Lost an ext3 filesystem

These days, something happened to one of my external USB drives that I so far only knew from ReiserFS (which I since called ReisswolFS, German word play on “shredder” …). But, it’s not ext3 which I blame.

Short story what happened:

Resumed the system from ‘suspend’.
I copied some files onto the first file system.
I copied the same files to a second external disk (dual backup…)
I copied some files from the first disk, which caused an access-beyond-end-of-disk, mounting the filesystem read only
Unmounted the filesystem, started e2fsck
Started copying the files from the secondary filesystem
Got the same error on the second disk.
Cancelled e2fsck doing more damage to the first disk.
Shutdown and reboot
Memcheck, three iterations. Nothing.
Checked second disk, no errors in filesystem (!), copied the files I had issues accessing just fine.
Filesystem on disk #1 seriously trashed.
Had ext2fsck try to recover filesystem on disk #1
Pretty much all data on disk #1 is now in lost+found, it seems as if all major folders were corrupted. Lots of corrupted file entries (character devices with random permissions and numbers) there, too.

What I will do now:

Reformat disk #1, and restore it from the other backup (Extra backup for teh win! I also have a 3rd copy of about 2 months ago off-site)

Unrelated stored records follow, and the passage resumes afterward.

First-principles data

ωB97M-V//ωB97X-D3(BJ) gives gaseous PGMEA (name: 1-methoxy-2-propyl acetate) (remark: not checked against measurements; spin-contaminated; not a one-electron transition, so may not be a spectrum's first strong band; the ion is at best metastable) an anion vertical detachment energy (the anion is in loosely held pieces) of 4.06 eV.
CCSD(T)//ωB97X-D3(BJ) predicts that gaseous NOI (name: iodooxonitrogen) (remark: not checked against measurements; not a one-electron transition, so may not be a spectrum's first strong band) has an anion vertical detachment energy (the anion is in loosely held pieces) of 2.97 eV.
B2GP-PLYP-D3(BJ)//ωB97X-D3(BJ) predicts that gaseous MnO3Cl (name: chlorotrioxomanganese) (remark: not checked against measurements; spin-contaminated; an electronic state is unsure) has an anion vertical detachment energy of 4.08 eV.
PBE0-D3(BJ)//ωB97X-D3(BJ) gives gaseous ZrF (name: zirconium monofluoride) (remark: not checked against measurements) an anion vertical detachment energy of 1.02 eV.
ωB97M-V//ωB97X-D3(BJ) predicts that gaseous CH2Cl2 (name: dichloromethane) (remark: not checked against measurements; spin-contaminated) has an anion vertical detachment energy (the anion is in loosely held pieces) of 3.98 eV.
B2GP-PLYP-D3(BJ)//ωB97X-D3(BJ) predicts that gaseous Si(nBu)F3 (name: butyltrifluorosilane) (remark: not checked against measurements; the ion is at best metastable) has an anion vertical detachment energy of 1.63 eV.
B2GP-PLYP-D3(BJ)//ωB97X-D3(BJ) gives gaseous RuO3F (name: fluorotrioxoruthenium) (remark: not checked against measurements; the double hybrid and the other functionals disagree; spin-contaminated) an anion vertical detachment energy of 5.03 eV.
r²SCAN-D4//ωB97X-D3(BJ) predicts that gaseous CHF2CN (name: difluoroacetonitrile) (remark: not checked against measurements; the ion is at best metastable) has an anion vertical detachment energy (the anion is much stretched) of 2.49 eV.
ωB97M-V//ωB97X-D3(BJ) gives gaseous IrOBr (name: bromooxoiridium) (remark: not checked against measurements; a ground state's spin is unsure; spin-contaminated) an anion vertical detachment energy of 2.84 eV.
ωB97M-V//ωB97X-D3(BJ) predicts that gaseous Br2 (name: bromine) (remark: not checked against measurements; spin-contaminated) has an anion vertical detachment energy of 3.79 eV.
ωB97M-V//ωB97X-D3(BJ) gives gaseous Si(tBu)F3 (name: (tert-butyl)trifluorosilane) (remark: not checked against measurements; the ion is at best metastable) an anion vertical detachment energy of 1.51 eV.
ωB97M-V//ωB97X-D3(BJ) gives gaseous Ir(CO)(PH3) (name: carbonyl(phosphine)iridium) (remark: not checked against measurements; unsure, as CCSD(T) disagrees) an anion vertical detachment energy of 1.65 eV.
ωB97M-V//ωB97X-D3(BJ) gives gaseous BrF5 (name: bromine pentafluoride) (remark: not checked against measurements; unsure, as CCSD(T) disagrees) an anion vertical detachment energy of 5.78 eV.
B2GP-PLYP-D3(BJ)//ωB97X-D3(BJ) gives gaseous RhI3 (name: rhodium triiodide) (remark: not checked against measurements; a ground state's spin is unsure; not a one-electron transition, so may not be a spectrum's first strong band; probably a little low, as the bonds to iodine come out too short) an anion vertical detachment energy of 4.05 eV.
PBE0-D3(BJ)//ωB97X-D3(BJ) gives gaseous Mn(CO)4 (name: tetracarbonylmanganese) (remark: not checked against measurements; the double hybrid and the other functionals disagree) an anion vertical detachment energy of 2.59 eV.
B2GP-PLYP-D3(BJ)//ωB97X-D3(BJ) predicts that gaseous CoH (name: cobalt monohydride) (remark: not checked against measurements; a ground state's spin is unsure; spin-contaminated; an electronic state is unsure) has an anion vertical detachment energy of 0.79 eV.
CCSD(T)//ωB97X-D3(BJ) gives gaseous ZrCl (name: zirconium monochloride) (remark: not checked against measurements) an anion vertical detachment energy of 1.34 eV.
PBE0-D3(BJ)//ωB97X-D3(BJ) predicts that gaseous HfF2(NMe2)2 (name: bis(dimethylamido)difluorohafnium) (remark: not checked against measurements; the ion is at best metastable) has an anion vertical detachment energy of 1.23 eV.
ωB97M-V//ωB97X-D3(BJ) gives gaseous CoCl2(NH2) (name: amidodichlorocobalt) (remark: not checked against measurements; not a one-electron transition, so may not be a spectrum's first strong band) an anion vertical detachment energy of 3.91 eV.
CCSD(T)//ωB97X-D3(BJ) gives gaseous MnO2Cl (name: chlorodioxomanganese) (remark: not checked against measurements; a ground state's spin is unsure) an anion vertical detachment energy of 3.96 eV.
PBE0-D3(BJ)//ωB97X-D3(BJ) gives gaseous ZrI3 (name: zirconium triiodide) (remark: not checked against measurements; a ground state's spin is unsure; probably a little low, as the bonds to iodine come out too short) an anion vertical detachment energy of 1.92 eV.
B2GP-PLYP-D3(BJ)//ωB97X-D3(BJ) gives gaseous Ru(CO)(PF3) (name: carbonyl(trifluorophosphine)ruthenium) (remark: not checked against measurements) an anion vertical detachment energy of 2.67 eV.
B2GP-PLYP-D3(BJ)//ωB97X-D3(BJ) gives gaseous PtO(OH) (name: hydroxooxoplatinum) (remark: not checked against measurements) an anion vertical detachment energy of 3.43 eV.
ωB97M-V//ωB97X-D3(BJ) predicts that gaseous CHI (name: iodomethylene) (remark: not checked against measurements) has an anion vertical detachment energy of 1.87 eV.
r²SCAN-D4//ωB97X-D3(BJ) predicts that gaseous Ti(NH2)(NMe2) (name: amido(dimethylamido)titanium) (remark: not checked against measurements) has an anion vertical detachment energy of 0.26 eV.
CCSD(T)//ωB97X-D3(BJ) gives gaseous Si(vinyl)F3 (name: trifluoro(vinyl)silane) (remark: not checked against measurements; the ion is at best metastable) an anion vertical detachment energy of 0.21 eV.
B2GP-PLYP-D3(BJ)//ωB97X-D3(BJ) gives gaseous Ge2H4 (name: digermene) (remark: not checked against measurements; spin-contaminated) an anion vertical detachment energy of 1.94 eV.
ωB97M-V//ωB97X-D3(BJ) predicts that gaseous CHFBr2 (name: dibromofluoromethane) (remark: not checked against measurements; spin-contaminated) has an anion vertical detachment energy (the anion is in loosely held pieces) of 3.75 eV.
CCSD(T)//ωB97X-D3(BJ) predicts that gaseous RuI(CO) (name: carbonyliodoruthenium) (remark: not checked against measurements; probably a little low, as the bonds to iodine come out too short) has an anion vertical detachment energy of 2.80 eV.
B2GP-PLYP-D3(BJ)//ωB97X-D3(BJ) predicts that gaseous Mo(NtBu)Cl2 (name: (tert-butylimido)dichloromolybdenum) (remark: not checked against measurements; a ground state's spin is unsure; spin-contaminated) has an anion vertical detachment energy of 1.62 eV.
r²SCAN-D4//ωB97X-D3(BJ) predicts that gaseous Fe(C4H6)(CO)2 (name: (butadiene)dicarbonyliron) (remark: not checked against measurements) has an anion vertical detachment energy of 2.16 eV.
PBE0-D3(BJ)//ωB97X-D3(BJ) predicts that gaseous BCl2(NH2) (name: aminodichloroborane) (remark: not checked against measurements; the ion is at best metastable) has an anion vertical detachment energy of 0.80 eV.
Simulation summary

Task: estimate the GGA-PBE result for Cd3HgZn2S6 (P3m1).
Answer: ΔHf -0.59 eV/atom

Task: estimate the r2SCAN meta-GGA result for Cs2SiF6 (cesium fluorosilicate) (Fm-3m).
Answer: ΔHf -3.43 eV/atom
Measurements on it find a formation enthalpy of -2801 kJ/mol (298 K).

Q: What does DFT-LDA give for Fe5Ni2 (C2/m)?
A: The N(E) within ~0.2 eV of EF is 0.925 states/eV per atom, the DOS spin polarization near EF is -63.46 % and the maximum site-projected spin moment is 2.781 Bohr magnetons.

Q: What does r2SCAN meta-GGA give for CaBi2Pb (P4/mmm)?
A: The theoretical band gap is 0.00 eV.

Q: What does r2SCAN meta-GGA give for W6ZnSiSe6 (P-6) (remark: doubtful: it includes the strain energy of another functional's geometry)?
A: The ΔHf is 0.00 eV/atom.

Q: What does PET-OMat-S (machine-learned potential) give for Pt2Cu3 (R-3m) (+2% biaxial strain in the (11-20) plane)?
A: The mean atomic volume is 14.0 Å³ per atom.

Task: estimate the GGA-PBE result for Co10NiCu (P3m1) (-1.6% biaxial strain in the (0001) plane).
Answer: mean atomic volume 10.8 Å³ per atom

Q: What does PBE+U give for TiSi2O6 (C222) (P2 order with 67% unlike pairs)?
A: The mean atomic volume is 16.2 Å³ per atom.

Q: What does r2SCAN meta-GGA give for PbCd2SeTe2 (Imm2)?
A: The mean atomic volume is 36.8 Å³ per atom.

Task: estimate the DFT-LDA result for Hg3Zn5Te8 (P3m1).
Answer: theoretical band gap 0.00 eV

Task: estimate the GGA-PBEsol result for a sheet of HfZrS2Se2 (+0.75% biaxial strain in its plane).
Answer: ionization energy 5.95 eV

Q: What does r2SCAN meta-GGA give for Ga3Al3As2Sb4 (Cm) (-1.6% biaxial strain in the (100) plane)?
A: The theoretical band gap is 0.60 eV.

As you can see, something was wrong with the system, not with the file system.

I have a strong suspect to have caused this. In case you wondered why I included “resumed from suspend” above: I’ve been having system stability issues with resume ever since upgrading to the Intel driver 2.9.0 and KMS (Debian unstable+testing) with kernels up to 2.6.31. In about 1 out of 5 resumes, I get a Xorg or system lockup after anything from 1 to 60 minutes. Sometimes I also experience video corruption after a few minutes, trashing some terminal emulation until the next redraw. Just before writing this email I had a typical lockup: when scrolling the terminal emulator. This has been a typical trigger for lockups. On contrast I havn’t seen any such crashes (or screen corruption) on a fresh boot.

Freedesktop bug reporting the same issue closed as “not our bug, blame it on the kernel”.

Note that 2.6.32 release candidate Changelog contain many changes for the intel DRI kernel driver. So the bug might already be fixed in the RC kernels.

Same report in Kernel Bugzilla is still ‘NEW’ though.

Related bug report in Debian, blaming it on KMS.

[Update: I’ve disabled KMS and upgraded to 2.6.32-rc8 and not had such a crash since. But I can’t pinpoint it to one or the other yet.]

[Update: just tried another external harddisk …

[305032.148616] EXT3-fs: mounted filesystem with ordered data mode.
[305066.061708] usb 1-8.3.3: reset high speed USB device using ehci_hcd and address 27
[305081.132471] usb 1-8.3.3: device descriptor read/64, error -110
...
[305147.468857] sd 4:0:0:0: Device offlined - not ready after error recovery
[305147.468880] sd 4:0:0:0: [sdb] Unhandled error code
[305147.468886] sd 4:0:0:0: [sdb] Result: hostbyte=DID_ABORT driverbyte=DRIVER_OK
...
[305147.473500] WARNING: at /build/buildd-linux-2.6_2.6.32~rc8-1~experimental.1-i386-g1b8iG/linux-2.6-2.6.32~rc8/debian/build/source_i386_none/fs/buffer.c:1159 mark_buffer_dirty+0x20/0x7a()

It seems as if the USB disk stack still doesn’t really survive suspends? Let me try on a fresh boot later on.